◆ WHAT YOU WILL DO:
Exactly as they appear below, repeat the lines from the one with "DFT results" through the one with "magnesium zinc arsenide", and no others.

[DATA FOR THE TASK — start]

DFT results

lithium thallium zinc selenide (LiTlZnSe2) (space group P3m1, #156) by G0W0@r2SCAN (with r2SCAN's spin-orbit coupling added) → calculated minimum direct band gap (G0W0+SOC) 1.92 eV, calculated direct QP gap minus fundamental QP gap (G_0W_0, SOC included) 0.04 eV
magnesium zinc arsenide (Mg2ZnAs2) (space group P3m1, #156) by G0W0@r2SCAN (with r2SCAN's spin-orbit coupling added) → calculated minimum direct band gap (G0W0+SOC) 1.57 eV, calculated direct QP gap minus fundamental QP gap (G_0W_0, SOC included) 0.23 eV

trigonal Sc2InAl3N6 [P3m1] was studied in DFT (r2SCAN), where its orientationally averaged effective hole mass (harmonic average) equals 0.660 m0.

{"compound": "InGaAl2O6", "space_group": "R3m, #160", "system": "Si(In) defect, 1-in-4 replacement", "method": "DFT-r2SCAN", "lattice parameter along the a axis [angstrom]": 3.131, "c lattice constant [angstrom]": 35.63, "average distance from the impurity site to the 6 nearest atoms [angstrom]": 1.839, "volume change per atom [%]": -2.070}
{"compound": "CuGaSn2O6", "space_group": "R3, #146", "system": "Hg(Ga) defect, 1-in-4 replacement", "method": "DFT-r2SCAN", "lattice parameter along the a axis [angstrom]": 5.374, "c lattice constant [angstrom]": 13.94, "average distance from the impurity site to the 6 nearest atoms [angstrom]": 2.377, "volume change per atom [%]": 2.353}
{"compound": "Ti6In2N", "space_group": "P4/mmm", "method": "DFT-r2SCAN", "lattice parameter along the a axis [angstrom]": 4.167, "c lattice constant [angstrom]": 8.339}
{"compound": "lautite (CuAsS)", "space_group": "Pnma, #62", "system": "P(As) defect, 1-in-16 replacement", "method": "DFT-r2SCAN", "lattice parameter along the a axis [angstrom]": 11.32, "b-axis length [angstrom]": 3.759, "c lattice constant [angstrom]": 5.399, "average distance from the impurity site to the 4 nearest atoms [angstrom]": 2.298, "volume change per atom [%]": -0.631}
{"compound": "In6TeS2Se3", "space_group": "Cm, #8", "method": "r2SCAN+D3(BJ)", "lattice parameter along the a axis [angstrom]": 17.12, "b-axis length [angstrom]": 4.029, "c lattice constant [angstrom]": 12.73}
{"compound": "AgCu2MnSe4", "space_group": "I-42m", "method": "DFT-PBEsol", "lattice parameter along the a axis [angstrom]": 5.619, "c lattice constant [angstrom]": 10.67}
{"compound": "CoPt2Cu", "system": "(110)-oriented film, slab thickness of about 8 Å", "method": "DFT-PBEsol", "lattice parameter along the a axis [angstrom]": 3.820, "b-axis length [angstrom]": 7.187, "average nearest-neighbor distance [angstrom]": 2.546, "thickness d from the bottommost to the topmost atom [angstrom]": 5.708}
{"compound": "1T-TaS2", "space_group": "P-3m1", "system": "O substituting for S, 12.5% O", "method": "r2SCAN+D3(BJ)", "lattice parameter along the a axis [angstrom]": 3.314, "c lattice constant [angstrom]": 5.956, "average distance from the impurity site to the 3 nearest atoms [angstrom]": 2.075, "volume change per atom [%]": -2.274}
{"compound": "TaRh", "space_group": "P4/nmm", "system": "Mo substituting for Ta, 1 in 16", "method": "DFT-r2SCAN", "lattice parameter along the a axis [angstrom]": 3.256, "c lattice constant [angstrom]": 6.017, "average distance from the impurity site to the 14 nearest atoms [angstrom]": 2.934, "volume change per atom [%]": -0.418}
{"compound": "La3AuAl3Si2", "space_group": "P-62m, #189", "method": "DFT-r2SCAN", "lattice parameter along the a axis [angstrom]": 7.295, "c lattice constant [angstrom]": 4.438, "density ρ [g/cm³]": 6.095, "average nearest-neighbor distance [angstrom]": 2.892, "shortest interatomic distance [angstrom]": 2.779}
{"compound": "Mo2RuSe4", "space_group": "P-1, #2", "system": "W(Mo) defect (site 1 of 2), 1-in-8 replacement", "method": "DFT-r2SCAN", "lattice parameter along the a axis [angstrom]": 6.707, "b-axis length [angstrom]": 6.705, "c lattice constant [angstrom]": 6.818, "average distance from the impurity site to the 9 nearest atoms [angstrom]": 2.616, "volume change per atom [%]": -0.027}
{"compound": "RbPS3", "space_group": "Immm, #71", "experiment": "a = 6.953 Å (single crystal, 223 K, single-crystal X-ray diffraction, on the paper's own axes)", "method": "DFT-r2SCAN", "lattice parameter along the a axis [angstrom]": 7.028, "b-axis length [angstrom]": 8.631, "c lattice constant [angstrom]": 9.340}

[DATA FOR THE TASK — finish]
[DATA FOR THE TASK — start]

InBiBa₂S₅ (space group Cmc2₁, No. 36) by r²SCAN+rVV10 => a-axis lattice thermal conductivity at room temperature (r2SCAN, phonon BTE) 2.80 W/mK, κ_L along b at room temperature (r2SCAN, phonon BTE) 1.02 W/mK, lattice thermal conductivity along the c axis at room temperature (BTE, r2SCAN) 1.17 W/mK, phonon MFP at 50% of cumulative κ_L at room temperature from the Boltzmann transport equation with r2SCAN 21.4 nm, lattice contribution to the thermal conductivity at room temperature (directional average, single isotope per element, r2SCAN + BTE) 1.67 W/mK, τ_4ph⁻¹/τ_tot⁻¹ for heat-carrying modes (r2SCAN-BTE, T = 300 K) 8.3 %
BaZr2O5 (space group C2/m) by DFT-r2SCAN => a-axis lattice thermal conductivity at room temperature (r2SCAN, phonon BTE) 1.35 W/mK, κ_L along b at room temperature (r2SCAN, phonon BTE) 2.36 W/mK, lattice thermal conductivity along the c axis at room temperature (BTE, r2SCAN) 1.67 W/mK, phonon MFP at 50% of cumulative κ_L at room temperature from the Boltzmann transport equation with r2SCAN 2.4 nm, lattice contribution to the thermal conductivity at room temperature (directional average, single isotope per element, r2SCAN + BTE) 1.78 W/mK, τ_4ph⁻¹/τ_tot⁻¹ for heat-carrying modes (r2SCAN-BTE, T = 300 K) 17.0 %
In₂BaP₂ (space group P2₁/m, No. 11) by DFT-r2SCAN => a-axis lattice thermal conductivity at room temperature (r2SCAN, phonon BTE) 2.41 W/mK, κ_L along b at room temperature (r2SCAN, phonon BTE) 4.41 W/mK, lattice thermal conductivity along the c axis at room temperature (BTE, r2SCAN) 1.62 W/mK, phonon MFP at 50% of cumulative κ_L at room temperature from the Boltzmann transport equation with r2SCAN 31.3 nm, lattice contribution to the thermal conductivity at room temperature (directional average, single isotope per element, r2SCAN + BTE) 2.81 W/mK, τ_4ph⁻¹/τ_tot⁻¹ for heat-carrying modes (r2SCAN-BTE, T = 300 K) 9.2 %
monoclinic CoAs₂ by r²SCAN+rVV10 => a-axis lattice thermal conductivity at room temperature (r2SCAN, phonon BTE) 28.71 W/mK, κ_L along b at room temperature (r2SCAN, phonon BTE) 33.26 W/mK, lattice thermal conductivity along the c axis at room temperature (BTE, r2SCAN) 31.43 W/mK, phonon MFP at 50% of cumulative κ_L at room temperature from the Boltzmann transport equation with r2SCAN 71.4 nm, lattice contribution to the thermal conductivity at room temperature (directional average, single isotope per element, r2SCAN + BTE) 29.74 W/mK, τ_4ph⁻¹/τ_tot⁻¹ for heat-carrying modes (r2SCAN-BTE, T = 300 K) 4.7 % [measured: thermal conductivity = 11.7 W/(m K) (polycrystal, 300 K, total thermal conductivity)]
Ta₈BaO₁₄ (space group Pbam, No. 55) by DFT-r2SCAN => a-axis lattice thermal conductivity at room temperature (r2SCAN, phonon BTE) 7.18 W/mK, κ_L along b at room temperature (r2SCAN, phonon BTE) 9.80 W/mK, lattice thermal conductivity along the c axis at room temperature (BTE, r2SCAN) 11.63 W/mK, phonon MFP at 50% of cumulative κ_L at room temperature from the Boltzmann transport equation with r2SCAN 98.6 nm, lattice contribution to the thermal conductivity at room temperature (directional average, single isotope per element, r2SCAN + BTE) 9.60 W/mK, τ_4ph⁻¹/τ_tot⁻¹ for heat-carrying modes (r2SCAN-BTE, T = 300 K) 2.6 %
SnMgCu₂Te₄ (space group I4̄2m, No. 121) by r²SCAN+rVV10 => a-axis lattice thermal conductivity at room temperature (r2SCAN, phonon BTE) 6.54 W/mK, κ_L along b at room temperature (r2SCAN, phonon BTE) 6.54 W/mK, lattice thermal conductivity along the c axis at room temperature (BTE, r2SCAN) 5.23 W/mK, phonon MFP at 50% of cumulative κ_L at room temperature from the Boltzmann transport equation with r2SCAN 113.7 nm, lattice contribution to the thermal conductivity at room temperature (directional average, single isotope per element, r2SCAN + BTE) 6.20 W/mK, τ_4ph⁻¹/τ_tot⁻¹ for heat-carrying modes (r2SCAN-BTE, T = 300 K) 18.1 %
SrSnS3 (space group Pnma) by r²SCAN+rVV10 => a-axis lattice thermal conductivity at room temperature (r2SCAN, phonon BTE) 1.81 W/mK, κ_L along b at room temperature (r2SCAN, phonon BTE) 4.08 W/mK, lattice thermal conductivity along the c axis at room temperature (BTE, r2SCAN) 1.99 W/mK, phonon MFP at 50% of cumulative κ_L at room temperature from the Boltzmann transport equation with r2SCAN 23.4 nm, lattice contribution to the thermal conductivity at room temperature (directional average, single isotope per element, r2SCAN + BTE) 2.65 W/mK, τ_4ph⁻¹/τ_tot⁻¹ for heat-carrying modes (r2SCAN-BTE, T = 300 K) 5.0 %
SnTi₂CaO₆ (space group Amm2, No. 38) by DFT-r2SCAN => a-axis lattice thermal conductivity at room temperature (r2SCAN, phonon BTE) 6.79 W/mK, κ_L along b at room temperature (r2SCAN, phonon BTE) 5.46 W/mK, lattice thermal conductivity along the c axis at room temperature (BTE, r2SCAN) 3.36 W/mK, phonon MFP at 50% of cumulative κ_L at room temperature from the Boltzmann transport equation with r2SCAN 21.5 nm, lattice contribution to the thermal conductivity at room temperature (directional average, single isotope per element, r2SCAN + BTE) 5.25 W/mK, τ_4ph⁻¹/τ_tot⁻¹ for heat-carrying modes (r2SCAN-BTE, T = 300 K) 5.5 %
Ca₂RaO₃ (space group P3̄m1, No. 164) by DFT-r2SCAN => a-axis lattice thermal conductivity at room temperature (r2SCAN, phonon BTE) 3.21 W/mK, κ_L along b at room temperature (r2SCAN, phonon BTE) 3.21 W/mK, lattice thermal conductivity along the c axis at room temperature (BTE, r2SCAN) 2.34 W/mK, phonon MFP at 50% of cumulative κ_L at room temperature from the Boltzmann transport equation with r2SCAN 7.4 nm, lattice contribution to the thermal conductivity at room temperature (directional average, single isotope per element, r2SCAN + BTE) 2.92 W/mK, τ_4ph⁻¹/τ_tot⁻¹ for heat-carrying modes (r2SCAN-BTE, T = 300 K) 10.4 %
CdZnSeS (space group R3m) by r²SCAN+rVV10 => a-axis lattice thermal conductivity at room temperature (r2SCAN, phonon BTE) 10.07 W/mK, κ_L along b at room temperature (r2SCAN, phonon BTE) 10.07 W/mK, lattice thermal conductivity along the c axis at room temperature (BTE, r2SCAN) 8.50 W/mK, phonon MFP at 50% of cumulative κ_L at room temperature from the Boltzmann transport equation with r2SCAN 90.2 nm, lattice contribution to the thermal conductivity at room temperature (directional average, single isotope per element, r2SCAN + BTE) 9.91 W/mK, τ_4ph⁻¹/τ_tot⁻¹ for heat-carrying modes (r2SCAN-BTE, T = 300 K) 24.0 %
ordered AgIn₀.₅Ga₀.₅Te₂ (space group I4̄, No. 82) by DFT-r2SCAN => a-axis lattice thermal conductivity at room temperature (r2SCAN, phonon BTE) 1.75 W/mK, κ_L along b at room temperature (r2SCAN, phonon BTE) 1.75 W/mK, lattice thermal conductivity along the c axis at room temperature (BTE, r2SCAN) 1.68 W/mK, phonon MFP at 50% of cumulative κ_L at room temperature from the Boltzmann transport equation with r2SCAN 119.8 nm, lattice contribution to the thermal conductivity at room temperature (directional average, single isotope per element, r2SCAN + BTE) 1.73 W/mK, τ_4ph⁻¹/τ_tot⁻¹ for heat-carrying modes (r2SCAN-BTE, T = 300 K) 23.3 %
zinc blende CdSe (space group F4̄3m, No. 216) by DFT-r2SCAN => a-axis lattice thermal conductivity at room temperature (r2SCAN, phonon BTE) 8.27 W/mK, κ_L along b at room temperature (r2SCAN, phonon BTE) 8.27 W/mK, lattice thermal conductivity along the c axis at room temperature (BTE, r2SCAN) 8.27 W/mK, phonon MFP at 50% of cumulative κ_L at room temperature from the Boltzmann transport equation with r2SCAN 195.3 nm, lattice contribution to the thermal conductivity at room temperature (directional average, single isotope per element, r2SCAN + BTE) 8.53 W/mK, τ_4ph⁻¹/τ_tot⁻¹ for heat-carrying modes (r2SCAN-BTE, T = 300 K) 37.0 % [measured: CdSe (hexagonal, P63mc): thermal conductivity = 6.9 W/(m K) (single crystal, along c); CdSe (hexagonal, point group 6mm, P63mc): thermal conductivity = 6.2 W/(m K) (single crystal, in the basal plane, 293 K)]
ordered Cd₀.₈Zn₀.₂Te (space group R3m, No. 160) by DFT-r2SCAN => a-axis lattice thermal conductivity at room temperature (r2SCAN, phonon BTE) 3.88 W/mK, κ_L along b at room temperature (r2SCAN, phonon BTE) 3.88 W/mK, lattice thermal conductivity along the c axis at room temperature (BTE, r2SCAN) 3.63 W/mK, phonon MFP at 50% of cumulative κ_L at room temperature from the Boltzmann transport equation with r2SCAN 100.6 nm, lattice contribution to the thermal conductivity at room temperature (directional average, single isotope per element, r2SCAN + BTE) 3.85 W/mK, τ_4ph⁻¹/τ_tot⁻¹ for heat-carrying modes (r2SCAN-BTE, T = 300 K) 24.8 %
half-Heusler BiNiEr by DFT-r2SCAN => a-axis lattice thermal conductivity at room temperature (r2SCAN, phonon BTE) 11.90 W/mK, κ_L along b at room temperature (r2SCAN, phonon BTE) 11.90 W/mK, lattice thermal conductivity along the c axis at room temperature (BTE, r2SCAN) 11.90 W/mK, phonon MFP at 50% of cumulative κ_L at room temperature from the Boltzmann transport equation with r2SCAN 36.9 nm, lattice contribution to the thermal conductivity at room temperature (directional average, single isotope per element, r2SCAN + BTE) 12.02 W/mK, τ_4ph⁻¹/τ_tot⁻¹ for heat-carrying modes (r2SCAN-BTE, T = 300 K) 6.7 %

[DATA FOR THE TASK — finish]

◆ EXERCISE ANSWER:
DFT results

lithium thallium zinc selenide (LiTlZnSe2) (space group P3m1, #156) by G0W0@r2SCAN (with r2SCAN's spin-orbit coupling added) → calculated minimum direct band gap (G0W0+SOC) 1.92 eV, calculated direct QP gap minus fundamental QP gap (G_0W_0, SOC included) 0.04 eV
magnesium zinc arsenide (Mg2ZnAs2) (space group P3m1, #156) by G0W0@r2SCAN (with r2SCAN's spin-orbit coupling added) → calculated minimum direct band gap (G0W0+SOC) 1.57 eV, calculated direct QP gap minus fundamental QP gap (G_0W_0, SOC included) 0.23 eV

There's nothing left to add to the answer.